A persistent theme these days among the conservative / Republican / Tea Party end of the political spectrum is that regulation is strangling innovation and thus inhibiting business and entrepreneurs.
On the contrary, regulation has been being dismantled at an unprecedented rate for the last 15 years, and we’re now starting to really see the devastating effects it’s had on the economy. Many banking and finance regulations were wisely put in place following the Great Depression in the 1930’s, to ensure the kind of rigged system that caused the economy to collapse back then could not occur again. Well, today we see the greatest degree of income inequality since that time and it is no coincidence. It is because the safeguards that were in place have systematically been stripped away, allowing once again for a new age of robber barons to exert their enormous financial clout to further their own wealth creation at the expense of everyone else. And this all amidst a background of cries of socialism on the part of the current administration. It is true that there is a great redistribution of wealth going on, but it is NOT from the rich to the poor. In a strange, Orwellian way, the true redistribution of wealth is from the lower and middle classes to the very rich.
By now we’ve all seen on the news how the rich are getting richer, middle class incomes have stagnated or shrunk over the last few decades when adjusted for inflation, and how union power is slowly being decimated. Those are all grand-scale trends that are clear, but the root causes are not always so apparent. I’m currently reading a fascinating book (Griftopia) by Matt Taibbi, an editor at Rolling Stone, who has done a great deal of the painful research (because this stuff is really dry sometimes) and sheds light on what is perhaps intentionally esoteric stuff (because the more confusing it is, the less people are likely to put forth the effort to really understand it).

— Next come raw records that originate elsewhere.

Calculated properties

Cu19O20 [P-1] by r2SCAN+U+rVV10 -> volume 10.4 Å3/atom
MnRhTe4 [P21/c] by DFT-r2SCAN -> volume 24.5 Å3/atom
SrCdHf$_{2}$O$_{6}$ [Pmc2$_{1}$, orthorhombic] by DFT-r2SCAN -> volume 13.0 Å3/atom
TlGa$_{3}$N$_{4}$ [I$\bar{4}$2m, tetragonal] by DFT-HSE06 -> volume 12.6 Å3/atom
CsIr$_{4}$Al$_{3}$Ge [P4/nmm, tetragonal] by r2SCAN+rVV10 -> volume 17.8 Å3/atom
Rh$_{3}$Sn$_{4}$Sb$_{3}$O$_{20}$ [Cmm2, orthorhombic] by DFT (LDA) -> volume 11.2 Å3/atom
Fe$_{12}$SiO(OH)$_{26}$ [Cm, monoclinic] by r2SCAN+U+rVV10 -> volume 11.0 Å3/atom
GdGe39SbTe8Se31 [P1] by DFT-r2SCAN -> volume 25.8 Å3/atom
First-principles data

At the r2SCAN level, La2AuAl7 (space group P4mm, tetragonal) shows an ε2 at 3 eV excluding the intraband (Drude) term of 18 and an ε2 at 5 eV excluding the intraband (Drude) term of 6.9.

Here’s a great example… Up until just a few years ago, commodities (coffee, corn, oil) were regulated so that only a small percentage of traders were not an actual party to the transaction (that is, either a direct buyer or seller). The small percentage was allowed for good reason… So that brokers could cover the gap when there were no readily available buyers or sellers. Then, Goldman Sachs successfully lobbied congress to remove this restriction and immediately set about hoarding commodities (most notably gasoline) in order to create false scarcity and drive up prices. And of course it was then Goldman Sachs who profited from the increased prices, in the form of the commodities futures contracts it held and the fees and percentages collected from them. And who paid the price? We all did, not only in higher gas prices, but higher prices for everything transported using gasoline, and especially food. It was an engineered transfer of wealth from the middle class to the rich, and they use their wealth to only further perpetuate such schemes.

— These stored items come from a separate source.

non-crystalline Si₃N₄ with 4.3 surface NH₂ and 4.3 surface NH per square nanometer, tetrakis(tert-butoxo)hafnium adsorbed on a full inhibitor layer of acetic acid (bound by AcOH + NH2* → C2H3O2* + NH3; 4.3 per nm²), 1.16 nm² cell, gas at 10 Pa by transition-state theory on r2SCAN+rVV10 (remark: not checked against measurements; crowded by its periodic images; one patch of a glass that a learned potential made; the slab has a lower form; with estimated vibrations) => log₁₀ of the equilibrium fractional surface coverage of the undissociated molecule at 250 °C, reactions excluded -8.6
gas-phase dissociative ionization e⁻ + Y(vinyl)Cl2 → Y(vinyl)Cl⁺ + Cl + 2 e⁻ by r2SCAN-D4//ωB97X-D3(BJ) (remark: not checked against measurements) => 0 K thermochemical limit for the reaction 11.27 eV
4H-SiC, B_C-V_C, in its lowest form at each charge by r2SCAN (remark: not checked against measurements) => lowest eigenvalue of the elastic dipole tensor in charge state 0 (positive for lattice expansion) -2.4 eV, P_2 (q = 0), elastic dipole tensor eigenvalue with P_1 ≤ P_2 ≤ P_3 (positive for expansion) 3.1 eV, largest eigenvalue of the defect force-dipole tensor at charge 0 (positive when the defect expands the lattice) 14.8 eV
substitutional Zr at the Mo site 3.1 Å below the Si-terminated (112) surface of tetragonal MoSi₂ by RPBE on rescaled rev-vdW-DF2 geometries (remark: the same calculation in rev-vdW-DF2 missed its lab check on pure metals) => substitutional energy of Zr at the Mo site (μ_Zr and μ_Mo from the pure solids) 0.74 eV, energy change on moving the impurity to this site from an equivalent site 5.0 Å below the surface -0.44 eV
amorphous InZnO_x (In/Zn = 5/1), In atom (bonded to 6 O at 2.13 to 2.31 Å), defect-free, quenched sample 1 by LAK on r2SCAN geometries (remark: such values missed their lab check, which had only other elements; a learned potential made the glass) => QCC C_Q for In-115 -23 MHz
single Cl-for-O substitution in an amorphous oxide with cation composition In:Ga:Zn = 1:3:6, at an O site originally bonded to In at 2.12 Å, Zn at 2.15 Å, In at 2.29 Å, In at 2.41 Å by HSE06 (relaxed in HSE06) (remark: a learned potential made the glass; not checked against measurements; one site in one model; includes a lasting rearrangement of the glass) => (+/−) thermodynamic transition level below the conduction band edge 0.19 eV
amorphous InGaZnO4, Ga atom (bonded to 4 O; 3.40 Å from the defect) at interstitial H (charge -1; as H on metal; nearest metals In at 1.9 Å, In at 2.2 Å, Ga at 2.6 Å, Ga at 2.6 Å and Zn at 2.8 Å) by r2SCAN (remark: not checked against measurements; a learned potential made the glass; usually not the lowest form at this charge; without the cell's charged background, about 0.2 eV higher per unit of positive charge; with the core hole its sign may differ) => initial-state Ga 1s core-level binding energy shift relative to the Ga average in the defect-free film 0.08 eV, Ga 1s binding energy shift in the initial-state approximation, relative to the same atom without the defect -0.01 eV
wurtzite Al₀.₇₅Sc₀.₂₅N with Be on 6.25% of the cation sites and compensating vacancies on 2.08% of the N sites, stress-free, one quasi-random Al33Sc12Be3N47 cell by r2SCAN+rVV10 => piezoelectrically stiffened longitudinal sound velocity along the c axis 9.33 km/s
otherwise H-covered Si(110), reaction Si2Cl6(g) → SiCl3* + SiCl3* (dissociative adsorption) at two bonded surface atoms (bare Si and bare Si), 1.25 nm² cell by r2SCAN+rVV10 => post-step minus pre-step surface dipole moment per cell (outward positive, any released gas excluded) -0.27 e Å
wurtzite GaN with Gd on 33.3% of the cation sites, (0001) film at +1% biaxial strain, one quasi-random Ga32Gd16N48 cell, single domain by r2SCAN (remark: the same calculation in r2SCAN+rVV10 missed its lab check) => d33,f along the film normal 8.04 pm/V
Ba-Sn compound Ba₃Sn₅ in Cmcm, No. 63, r2SCAN structure, axes b < a < c by r2SCAN => Fermi velocity averaged over the Fermi surface 3.68 ×10⁵ m/s
reaction Ti(CH3CH(CH3)O)* → Ti(CH3C(CH3)O)* + H* on N/Ti-terminated TiN(100) by r2SCAN+rVV10//rev-vdW-DF2 (remark: this method puts whole depositions too far uphill) => ΔE_rxn (species adsorbed separately) 0.97 eV
CrB-type ZrAl by optB88-vdW//rev-vdW-DF2 => formation energy per atom -0.47 eV atom⁻¹ [observed: formation enthalpy = -106 kJ/mol (Knudsen effusion)]
vacant O site near the junction of HfSiO₄ with the (001) surface of Si, 0.4 Å into the amorphous HfSiO4 from interface 1, the upper (001) face of Si against HfSiO4, at a site bonded to 1 Hf + 1 Si by HSE06 (remark: one site in one model; one charge is only metastable; this method missed its lab check) => +1/0 trap level above the silicon valence band edge -0.04 eV, distance of the (+1/0) trap level below E_C of Si 1.16 eV, trap energy E_T − E_V for the +1/0 transition, with respect to the a-HfSiO₄ valence band 2.73 eV, thermodynamic transition level (+1/0), energy below the conduction band minimum of amorphous HfSiO₄ 3.17 eV
clean (110) surface of tungsten, C atom (bonded to O and Mo, and to 3 W of the surface; one of 3 alike) of intact adsorbed Mo(CO)6, coverage 0.88 per nm² by r2SCAN ΔSCF on r2SCAN+rVV10 geometries (remark: not checked against measurements; at best metastable, as a reacted form is lower) => C 1s core-level shift (work function of the adsorbate-free surface added) with respect to C bound to O and Mo in gaseous molybdenum hexacarbonyl -3.98 eV, initial-state part of the C 1s shift (relative to C bonded to O and Mo in gaseous hexacarbonylmolybdenum, after adding the adsorbate-free surface's work function) -0.50 eV, final-state (screening) part of the C 1s shift (relative to C bonded to O and Mo in gaseous hexacarbonylmolybdenum, after adding the adsorbate-free surface's work function) -3.48 eV
amorphous phase of In-Ga-Zn-O with 4:1:1 cation stoichiometry, In atom (bonded to 6 O; 2.62 Å from the defect) at interstitial H (charge -1; as a hydroxyl; nearest metals Zn at 2.2 Å, In at 2.4 Å, In at 2.6 Å, Ga at 2.7 Å and Zn at 3.2 Å) by HSE06 on r2SCAN geometries (remark: such values missed their lab check, which had only other elements; a learned potential made the glass; the structure isn't a minimum in HSE06; metals trap two of the electrons, and in HSE06 such forms are almost never as stable as charge +1; includes a lasting rearrangement of the glass) => QCC C_Q for In-115 -169 MHz
Ru deposition on an Ru(0001) substrate by thermal ALD with sequential exposures to Ru(2,3-dimethyl-1,3-butadiene)(CO)₃ and H₂O, doses: 10 Pa for 2 s then 100 Pa for 10 s, with 5 s purges, dmbd: 2,3-dimethylbutadiene by a mean-field microkinetic model on r2SCAN+rVV10//rev-vdW-DF2 (worse than guessing on published processes) (remark: this model missed its lab check; the model has no sink for the precursor's carbon, so any that stays limits growth) => minimum temperature of the ALD window, scanned from 50 to 400 °C 325 °C
bare Mo(110), surface Mo atom (bonded to 10 Mo, and to 2 C and W of the adsorbate; 0.1 Å above the adsorbate-free surface's top heavy atom) beside the adsorbed product of the step W(CO)6 → W(CO)5* + CO*, coverage 0.89 per nm² by r2SCAN+rVV10 (remark: the product may have lower forms) => smallest bond length d(Mo–Mo) 2.60 Å, longest Mo-Mo bond distance 3.40 Å, length of the shortest molybdenum–carbon bond to the adsorbate 2.14 Å, distance from Mo to its farthest bonded C neighbour in the adsorbate 2.20 Å, surface–adsorbate Mo–W bond length 2.63 Å
free pair of neutral silicon and copper atoms, lowest electronic state found, spin-unrestricted by scalar-relativistic LDA (remark: unlike r2SCAN's) => number of unpaired electrons (n_α − n_β) at r = 0.7 Å 1, number of unpaired electrons (n_α − n_β) at r = 1.4 Å 1
electron-attachment-induced fragmentation of vapor-phase HfClBr₂ into HfClBr⁻ and neutral Br by B2GP-PLYP-D3(BJ)//ωB97X-D3(BJ) (remark: not checked against measurements) => 0 K thermochemical limit for the reaction 3.17 eV
CHC/RuAl(100) adlayer system with Al termination, 1.07 nm² cell by rev-vdW-DF2 => work function at an adsorbate density of 5.6 nm⁻² 3.71 eV, mean net charge per adsorbate from Bader analysis, coverage 5.6 per nm² -1.79 e, work function at an adsorbate density of 7.4 nm⁻² 3.71 eV, mean net charge per adsorbate from Bader analysis, coverage 7.4 per nm² -1.79 e, work function at an adsorbate density of 8.4 nm⁻² 3.25 eV, mean net charge per adsorbate from Bader analysis, coverage 8.4 per nm² -1.64 e
aluminum nitride (AlN), Znᵢ defect, neutral, 1e20 defects/cm³ by HSE06 (partly with r2SCAN force constants) + T-matrix and Boltzmann transport (remark: the same calculation in r2SCAN missed its lab check) => average inverse phonon lifetime due to defects at 2 THz 3.2 ns⁻¹, average inverse phonon lifetime due to defects at 3 THz 23 ns⁻¹, average inverse phonon lifetime due to defects at 4 THz 170 ns⁻¹, average inverse phonon lifetime due to defects at 6 THz 160 ns⁻¹, average inverse phonon lifetime due to defects at 8 THz 160 ns⁻¹, average inverse phonon lifetime due to defects at 12 THz 190 ns⁻¹
CO₂(ads) → CO(ads) + O(ads) on Al-terminated Al₃Ta(110) by harmonic transition-state theory on RPBE//rev-vdW-DF2 (remark: the saddle has no imaginary mode on a rigid slab) => log10 of the forward rate constant in s⁻¹ at 200 °C 11.3, log10 of the forward rate constant in s⁻¹ at 300 °C 11.6, log10 of the forward rate constant in s⁻¹ at 400 °C 11.8, log10 of the reaction probability per gas-surface collision at 300 °C -3.4
amorphous SiO₂ surface with an OH density of 4.1 nm⁻², reaction [C2H3O2]* + Mo(NtBu)2(NMe2)2 → NMe2* + [C2H3O2]Mo(NtBu)2(NMe2) (Mo(NtBu)2(NMe2)2 = bis(tert-butylimido)bis(dimethylamido)molybdenum) at a full inhibitor layer of acetic acid (bound by AcOH + OH* → C2H3O2* + H2O; 3.4 per nm²), less one molecule per cell,, 1.45 nm² cell, gas at 10 Pa by transition-state theory on ωB97M-V//r2SCAN+rVV10 (remark: not checked against measurements; an unconfirmed saddle; one patch of a glass that a learned potential made; the slab has a lower form; with estimated vibrations) => log10 of the surface reaction rate constant relative to the adsorbed state, k in s⁻¹, T = 250 °C 4.2
gaseous TiF(OH)2, name: fluorodihydroxotitanium by PBE0-D3(BJ)//ωB97X-D3(BJ) (remark: not checked against measurements) => vertical IP 8.31 eV, AIE 7.94 eV, VEA 0.04 eV, adiabatic electron affinity EA_ad 0.29 eV, vertical photodetachment energy of the anion 0.84 eV
gaseous WF, name: tungsten monofluoride by binary-encounter-Bethe (BEB) theory on Hartree-Fock orbitals with an ωB97M-V threshold (remark: not checked against measurements; its ionization threshold is unsure; Hartree-Fock's electronic state may differ from DFT's) => maximum total electron ionization cross section σ_max 6.64 Å², position of the maximum in the electron ionisation cross-section 73 eV
Ta single atom on defective free-standing 1H-WSe₂ monolayer with one missing W atom, where it lands from below by r2SCAN+rVV10 (remark: the spin state depends on the k-mesh) => Ta magnetic moment (Hirshfeld) 0.06 Bohr magnetons, net magnetic moment (spin) 1 Bohr magnetons
free pair of neutral aluminum and iridium atoms, lowest electronic state found, head-on collision, by centre-of-mass energy by scalar-relativistic ωB97M-V (remark: not checked against measurements; lacks spin-orbit coupling, which matters here) => r_min at 1 eV 1.705 Å, r_min at 3 eV 1.636 Å, r_min at 10 eV 1.481 Å, r_min at 30 eV 1.278 Å, r_min at 100 eV 1.025 Å
the aqueous cleavage of the Si-Si bond of Si(SiH3)(OH)2-SiH3 (a cluster model of silicon) by HF with HCl, 3 further explicit waters, etchant at 1 mol/L, its parts already together, associative path by PBE0-D3(BJ)/SMD//B3LYP-D4 (remark: this method missed its lab check) => maximum Gibbs energy rise from the reactants or any minimum to a later transition state at 25 °C 92.0 kJ/mol, log10 of the pseudo-first-order Eyring rate constant per bond in s⁻¹ at 25 °C and 1 mol/L preassociated etchant -3.3
gaseous Zn(OEt)⁻, singlet, anion of: ethoxozinc by ωB97X-D3(BJ) => Hirshfeld charge on Zn -0.36 e, net Hirshfeld charge on the ethoxide ligand -0.64 e
gaseous Sb(vinyl)2, name: divinylantimony by binary-encounter-Bethe (BEB) theory on Hartree-Fock orbitals with an ωB97M-V threshold (remark: not checked against measurements) => total electron-impact ionization cross section at 50 eV 14.0 Å², total electron-impact ionization cross section at 70 eV 14.3 Å², total electron-impact ionization cross section at 100 eV 13.5 Å², total electron-impact ionization cross section at 200 eV 10.3 Å², total electron-impact ionization cross section at 500 eV 5.85 Å², total electron-impact ionization cross section at 1000 eV 3.50 Å²
amorphous phase of In-Ga-Zn-O with 5:1:6 cation stoichiometry, O atom (bonded to 2 In and 2 Zn; 3.10 Å from the defect) at interstitial H (charge -1; as a hydroxyl; nearest metals Zn at 2.4 Å, Zn at 2.5 Å, In at 2.7 Å, Zn at 2.9 Å and Zn at 3.3 Å) by r2SCAN (remark: such values missed their lab check; a learned potential made the glass; it may ionize in a larger cell; metals trap two of the electrons, and in HSE06 such forms are almost never as stable as charge +1; the sign means little, as η is near 1) => ¹⁷O quadrupolar coupling constant C_Q -0.95 MHz, asymmetry η_Q of the quadrupole coupling tensor 1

It really started with the repeal of the Glass-Steagall Act, which said deposit banks (like the ones you and I have checking and savings accounts with) could not co-mingle assets with investment banks (like the kinds that drive Wall Street). With that repeal, these banks were now allowed to use your deposits to bet on risky investment vehicles, and worse yet, it gave them a vested interest in pushing their (sometimes worthless) investments on individual investors. The next crushing blow to consumer protection came with the infamous Citizens United ruling in 2010, where the Supreme Court went well beyond the question before them to blow a hole wide open in election finance laws. As such, schemes like the two I’ve mentioned are only like to worsen, as huge corporations know they can pick and choose who gets elected, and use that influence to hand-write legislation that will further roll back consumer protections and further the looting of the middle class.
You see, without regulation, these monolithic moneyed powerhouses adversely affect all of our lives by driving down wages while simultaneously increasing the prices we pay for everything. And this is the thing that is most damaging to small business owners and entrepreneurs. When the middle class can’t afford to buy anything beyond the bare essentials, small businesses go out of business. When small businesses can’t afford the cost of gas for delivering their goods, they go out of business. This is why regulation is GOOD for business. The worst part of it all is that we may already be beyond a tipping point, where there is no way back.

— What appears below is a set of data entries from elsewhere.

Simulation summary

DD-r2SCANH+SOC gives CsBaF3 (R3c) a theoretical bandgap energy of 10.60 eV.
PBEsol gives orthorhombic BaSi2 (+1.5% [001] uniaxial strain) (remark: doubtful) a mean electronic dielectric constant ε∞ of 13.84 and a static refractive index n(0) averaged over directions of 3.720.
r²SCAN predicts that MgCd2ZnO4 (R3m) has an E_form of -1.65 eV per atom.
r²SCAN gives Sr2CdSe2F2 (P-4m2) (remark: doubtful) a hole effective mass mh* harmonically averaged over directions of 0.782 m_e.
r2SCAN+SOC predicts that the point defect Vac_Rh^× in MgY2Rh (No. 123) (supercell size: 32 atoms) has an average DOS within approximately ±0.4 eV of the Fermi level of 0.701 states/eV per atom.
PBEsol gives Co11Pb5 (No. 221) a G_Hill of 25.64 GPa, a polycrystalline Young's modulus (Hill) of 72.28 GPa, a C11 of 163.2 GPa, a C12 of 118.4 GPa, a C44 of 28.06 GPa and a max. Γ phonon freq. (computed cell) of 239.3 cm-1.
BLYP predicts that the point defect Hg_Ga (4-fold site) in Ca2TaIr4Ga3 (No. 21) (site fraction 1/9) (remark: doubtful: it includes the strain energy of another functional's geometry) has a ΔE_sub of 1.5 eV.
HSE12 gives a (100) slab of SrMgAu5 (No. 119) (14.3 Å slab) an average DOS within approximately ±0.2 eV of the Fermi level of 0.205 states/eV per atom.
DD-PBE0 gives the point defect Ca_Zn in zinc cyanamide (No. 5) (site fraction 1/8) a calculated width of the largest electronic gap close to E_F of 5.662 eV and a calculated HOMO-LUMO energy gap ΔE_HL of 5.662 eV. Measurements on undoped ZnCN2 (I-42d) find a band gap of 4.32 eV (indirect gap).
r2SCAN gives the point defect Zn_i^× in Ti3Ir2Zn3 (No. 189) (supercell size: 24 atoms) a maximum atomic displacement in the host lattice of 0.258 Å.
PBEsol gives N substituting for O in Ba2HfFeO6 (Fm-3m) (1 in 18) a cell parameter a of 7.977 Å, an avg. dopant–NN distance (2 neighbors) of 1.964 Å and a ΔV_atom/V_atom of 0.544 %.
PBEsol gives the point defect Ga_Mg^× (next to 8 Au) in Mg5Au6Ga (No. 12) (24-atom cell, chemical potentials of the pure elements) a defect formation energy of 1.0 eV.
PBEsol predicts that a neutral Co vacancy (site 2 of 4) in Co7Ge4 (P-6m2) (33-atom cell, Co-rich) has a defect formation energy of 0.8 eV.
mBEEF gives the point defect W_Cu in delafossite LaCuO2 (site fraction 1/8) (remark: doubtful: it includes the strain energy of another functional's geometry) a ΔE_sub of 3.8 eV.
r2SCAN gives a (10-10) slab of Sc3NiGa3Ge2 (No. 189) (17.2 Å slab) an average nearest-neighbor distance ⟨d_NN⟩ of 2.575 Å, a slab thickness between the outermost nuclei of 15.77 Å and a minimum interatomic distance of 2.441 Å.
PET-OMat-S+D3(BJ) (machine-learned potential) predicts that the point defect P_As in chalcopyrite cadmium germanium arsenide (site fraction 1/16) has a ΔE_sub of -0.1 eV.
vdW-DF-cx gives the point defect Sr_Hf in orthorhombic-II hafnium oxide (site fraction 1/16) (remark: doubtful: it includes the strain energy of another functional's geometry) a ΔE_sub of 7.0 eV.
PBEsol gives La5CoSn (No. 123) an average DOS within approximately ±0.4 eV of the Fermi level of 1.185 states/eV per atom.
vdW-DF-cx gives a neutral Te-on-Nb antisite in 2H-NbTe2 (P63/mmc) (24-atom cell) an average DOS within approximately ±0.4 eV of the Fermi level of 0.647 states/eV per atom.
PBEsol predicts that Sr2TaO4 (No. 139) has a wavenumber of the lowest-lying optical phonon at the Brillouin zone centre (negative if imaginary) of 89.51 cm-1.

My father was long fascinated with tracing our family history, and I know that he spent countless hours, years even, researching both his mother’s history and his father’s, going all the way back to the 11th century England. Keep in mind, this was before the days of the Internet. He labored the old fashioned way… digging through dusty library books and public records.
I have recently picked up where he left off, although I now have the distinct advantage of crowd-sourcing and online documentation. What I have found is nothing short of astounding! I have been able to trace our family line back 71 generations, dating back to the year 380 BC! There are spots where the dates become sketchy and anything older than 380 BC was clearly getting into the realm of mythology. But I was truly surprised by the extent of data available going back such a long way. I was surprised to find full dates of birth, marriage records, locations of birth and death, etc., sometimes as far back as the 3rd century AD. One thing that was most helpful in my search is the fact that many generations of my lineage traces through the royal family of a small kingdom known as East Anglia, one of twelve such smaller kingdoms that now make up the modern day United Kingdom. Since great importance was placed on inheritance and determining rightful heirs to the throne, I believe this is why extraordinarily complete records are available for this period of time. It’s nothing particularly unique to my family. Most of us could turn up royal bloodlines in our family history for the very same reason… these are the records that are best preserved.
I was also able to confirm, like probably most Americans of European descent, exactly who among my ancestors arrived on the Mayflower in 1620, and almost all of my ancestors can be traced back to Massachusetts, following the migration from England and Scotland. More recent history shows how my family made their way to Kentucky and Ohio, where I grew up. There are so many amazing stories, if I were to tell them all, I would have to write many volumes of books. There are major periods dating to the height of Greek society, the Viking invasions of lands that are now northern Europe (Germany, France and England), a long period of stability through the Medieval period that lasted nearly a millennium, and several generations affected by the American Revolution. Having delved so deeply into these many generations makes me feel as if these people are as much a part of my family as are the grandparents I grew up and talked with face to face.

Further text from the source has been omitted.